Would you give the entries below again in full, exactly as they stand?

Dataset entries:
———

compound  symmetry  case  functional  remark  result  experimental value
triclinic Cd4AuAlB4F28  P-1  -  DD-RSH-CAM  -  calculated Eg (DD-RSH-CAM) 6.89 eV  -
monoclinic Al2Ga2NbZr  C2/m  -  r2SCAN  -  mass density 6.22 g/cm³; formation energy ΔEcp relative to the most competing phases 106 meV atom⁻¹; energy of cohesion 4.62 eV per atom; total density of states (TDOS) at EF 0.29 per eV per atom  -
cubic SnIrMg  F-43m  -  derived from r2SCAN, and from the RPA on the lowest face (on RPBE's orbitals, with r2SCAN's relaxation)  -  product of shear modulus and interatomic spacing divided by the surface energy in the random phase approximation 8.8  -
monoclinic Mg7Ge9O24  P2  -  an optimally tuned hybrid with spin-orbit coupling  -  calculated Eg 3.73 eV  -
(112) tetragonal Pa3ScN4 surface  P4/nmm  -  r2SCAN  -  specific surface energy 1.84 J/m2  -
Ir2Nb9N8  R3m  -  LDA  -  total magnetic moment per atom 0.00 μ_B/atom  -
tetragonal Ti39PdN40  I4  -  r2SCAN  -  mass density 5.51 g/cm³; energy of cohesion 6.60 eV per atom; total density of states (TDOS) at EF 0.40 per eV per atom  -
Mg4V2O9  Ibam  -  r2SCAN+U  -  formation energy per atom -2.66 eV per atom  -
double perovskite WCa3O6  -  -  r2SCAN  -  mass density 5.18 g/cm³; formation energy ΔEcp relative to the most competing phases 9 meV atom⁻¹; energy of cohesion 6.18 eV per atom  -
(201) orthorhombic LiCl·H2O surface  Pmma  -  r2SCAN+rVV10  -  specific surface energy 0.36 J/m2  -
hexagonal BiSr2Ba2LiTe3  P63/mmc  -  HSE06  -  calculated minimum direct band gap 2.05 eV; calculated band gap including spin-orbit coupling 0.76 eV  -
TlBiGe2O6  P-1  -  r2SCAN  -  atomic volume 15.5 Å³ per atom  -
Lu5Se6S2  P4332  (100) surface  r2SCAN  -  E_vac − E_VBM 5.67 eV  -
Ba2ZnGaAsO3  P21/c  -  an optimally tuned hybrid (PBE-based, with a spin-orbit correction)  -  calculated optimally tuned hybrid-functional separation between the lowest direct gap and the fundamental gap 0.00 eV  -
rhombohedral Pd7Ba3B2  R-3m  H interstitial defect  r2SCAN  -  change in total magnetization of the cell upon insertion of one H atom 0.00 Bohr magnetons  -
Sc2TeSe  R3m  -  r2SCAN+rVV10  -  atomic volume 22.4 Å³ per atom  -
Sc3SbTe2  Immm  -  r2SCAN+rVV10  -  mass density 5.62 g/cm³; formation energy ΔEcp relative to the most competing phases 42 meV atom⁻¹; energy of cohesion 4.68 eV per atom; total density of states (TDOS) at EF 0.62 per eV per atom  -
Zn2NiO4  P4122  gap: HSE06, wavelength: 589, thickness: 500  an independent-particle absorption spectrum (r2SCAN, shifted to HSE06's gap)  -  calculated absorption onset relative to the band gap 0.12 eV; refractive index at 589 nm 3.21; birefringence at 589 nm 0.120  -
(112) triclinic TaPaGa2Ca4O12 surface  P-1  -  r2SCAN  -  specific surface energy 1.14 J/m2  -
(100) NbO-type ReN surface  -  slab: large  r2SCAN  -  E_ads(H) from r2SCAN -0.73 eV; E_ads(S) from r2SCAN -2.34 eV; difference in adsorption energies (H minus S) at the r²SCAN level 1.60 eV  -
tetragonal PtSc2ThSrGeN  P4/nmm  -  r2SCAN  -  mass density 7.58 g/cm³; formation energy ΔEcp relative to the most competing phases 16 meV atom⁻¹; energy of cohesion 5.61 eV per atom; total density of states (TDOS) at EF 0.37 per eV per atom  -
(221) orthorhombic AlFeLi2O4 surface  C2221  -  r2SCAN  may be polar  specific surface energy 1.40 J/m2  -
Ti2MoSi  F-43m  (211) surface  r2SCAN  -  specific surface energy 2.03 J/m2  -
(10-11) rhombohedral In2Mg24Te13Se13 surface  R3  -  r2SCAN  -  specific surface energy 0.44 J/m2  -
Zr4TiC5  R-3m  -  PBEsol  -  bulk modulus B0 240 GPa  -
rhombohedral ZrLi2N2  R-3m  -  r2SCAN  -  mass density 4.22 g/cm³; energy of cohesion 4.63 eV per atom  -
delafossite-type NbCuN2  -  -  HSE06  -  calculated Eg 1.17 eV  optical gap = 1.3 eV (optical absorption onset)
Ca9Pt2O9  I4/mmm  -  r2SCAN  the magnetic order is undecided  total magnetic moment per atom 0.08 μ_B/atom  -
Pd2GaO6  P42/mnm  -  r2SCAN  -  calculated Eg 0.00 eV  -
(001) tetragonal AuFe surface  P4/nmm  -  r2SCAN  -  specific surface energy 1.18 J/m2  -
monoclinic SnCa2Se3  C2/m  -  DD-r2SCANH with spin-orbit coupling  -  calculated Eg 2.66 eV  -
rhombohedral CaGe2As2  R-3m  -  r2SCAN+rVV10, with faces that a learned potential relaxed and DFT didn't  -  5 nm particle formation energy from slabs optimized with a machine learning potential rather than DFT -0.386 eV per atom  -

———

- _EXERCISE SOLUTION_:
compound  symmetry  case  functional  remark  result  experimental value
triclinic Cd4AuAlB4F28  P-1  -  DD-RSH-CAM  -  calculated Eg (DD-RSH-CAM) 6.89 eV  -
monoclinic Al2Ga2NbZr  C2/m  -  r2SCAN  -  mass density 6.22 g/cm³; formation energy ΔEcp relative to the most competing phases 106 meV atom⁻¹; energy of cohesion 4.62 eV per atom; total density of states (TDOS) at EF 0.29 per eV per atom  -
cubic SnIrMg  F-43m  -  derived from r2SCAN, and from the RPA on the lowest face (on RPBE's orbitals, with r2SCAN's relaxation)  -  product of shear modulus and interatomic spacing divided by the surface energy in the random phase approximation 8.8  -
monoclinic Mg7Ge9O24  P2  -  an optimally tuned hybrid with spin-orbit coupling  -  calculated Eg 3.73 eV  -
(112) tetragonal Pa3ScN4 surface  P4/nmm  -  r2SCAN  -  specific surface energy 1.84 J/m2  -
Ir2Nb9N8  R3m  -  LDA  -  total magnetic moment per atom 0.00 μ_B/atom  -
tetragonal Ti39PdN40  I4  -  r2SCAN  -  mass density 5.51 g/cm³; energy of cohesion 6.60 eV per atom; total density of states (TDOS) at EF 0.40 per eV per atom  -
Mg4V2O9  Ibam  -  r2SCAN+U  -  formation energy per atom -2.66 eV per atom  -
double perovskite WCa3O6  -  -  r2SCAN  -  mass density 5.18 g/cm³; formation energy ΔEcp relative to the most competing phases 9 meV atom⁻¹; energy of cohesion 6.18 eV per atom  -
(201) orthorhombic LiCl·H2O surface  Pmma  -  r2SCAN+rVV10  -  specific surface energy 0.36 J/m2  -
hexagonal BiSr2Ba2LiTe3  P63/mmc  -  HSE06  -  calculated minimum direct band gap 2.05 eV; calculated band gap including spin-orbit coupling 0.76 eV  -
TlBiGe2O6  P-1  -  r2SCAN  -  atomic volume 15.5 Å³ per atom  -
Lu5Se6S2  P4332  (100) surface  r2SCAN  -  E_vac − E_VBM 5.67 eV  -
Ba2ZnGaAsO3  P21/c  -  an optimally tuned hybrid (PBE-based, with a spin-orbit correction)  -  calculated optimally tuned hybrid-functional separation between the lowest direct gap and the fundamental gap 0.00 eV  -
rhombohedral Pd7Ba3B2  R-3m  H interstitial defect  r2SCAN  -  change in total magnetization of the cell upon insertion of one H atom 0.00 Bohr magnetons  -
Sc2TeSe  R3m  -  r2SCAN+rVV10  -  atomic volume 22.4 Å³ per atom  -
Sc3SbTe2  Immm  -  r2SCAN+rVV10  -  mass density 5.62 g/cm³; formation energy ΔEcp relative to the most competing phases 42 meV atom⁻¹; energy of cohesion 4.68 eV per atom; total density of states (TDOS) at EF 0.62 per eV per atom  -
Zn2NiO4  P4122  gap: HSE06, wavelength: 589, thickness: 500  an independent-particle absorption spectrum (r2SCAN, shifted to HSE06's gap)  -  calculated absorption onset relative to the band gap 0.12 eV; refractive index at 589 nm 3.21; birefringence at 589 nm 0.120  -
(112) triclinic TaPaGa2Ca4O12 surface  P-1  -  r2SCAN  -  specific surface energy 1.14 J/m2  -
(100) NbO-type ReN surface  -  slab: large  r2SCAN  -  E_ads(H) from r2SCAN -0.73 eV; E_ads(S) from r2SCAN -2.34 eV; difference in adsorption energies (H minus S) at the r²SCAN level 1.60 eV  -
tetragonal PtSc2ThSrGeN  P4/nmm  -  r2SCAN  -  mass density 7.58 g/cm³; formation energy ΔEcp relative to the most competing phases 16 meV atom⁻¹; energy of cohesion 5.61 eV per atom; total density of states (TDOS) at EF 0.37 per eV per atom  -
(221) orthorhombic AlFeLi2O4 surface  C2221  -  r2SCAN  may be polar  specific surface energy 1.40 J/m2  -
Ti2MoSi  F-43m  (211) surface  r2SCAN  -  specific surface energy 2.03 J/m2  -
(10-11) rhombohedral In2Mg24Te13Se13 surface  R3  -  r2SCAN  -  specific surface energy 0.44 J/m2  -
Zr4TiC5  R-3m  -  PBEsol  -  bulk modulus B0 240 GPa  -
rhombohedral ZrLi2N2  R-3m  -  r2SCAN  -  mass density 4.22 g/cm³; energy of cohesion 4.63 eV per atom  -
delafossite-type NbCuN2  -  -  HSE06  -  calculated Eg 1.17 eV  optical gap = 1.3 eV (optical absorption onset)
Ca9Pt2O9  I4/mmm  -  r2SCAN  the magnetic order is undecided  total magnetic moment per atom 0.08 μ_B/atom  -
Pd2GaO6  P42/mnm  -  r2SCAN  -  calculated Eg 0.00 eV  -
(001) tetragonal AuFe surface  P4/nmm  -  r2SCAN  -  specific surface energy 1.18 J/m2  -
monoclinic SnCa2Se3  C2/m  -  DD-r2SCANH with spin-orbit coupling  -  calculated Eg 2.66 eV  -
rhombohedral CaGe2As2  R-3m  -  r2SCAN+rVV10, with faces that a learned potential relaxed and DFT didn't  -  5 nm particle formation energy from slabs optimized with a machine learning potential rather than DFT -0.386 eV per atom  -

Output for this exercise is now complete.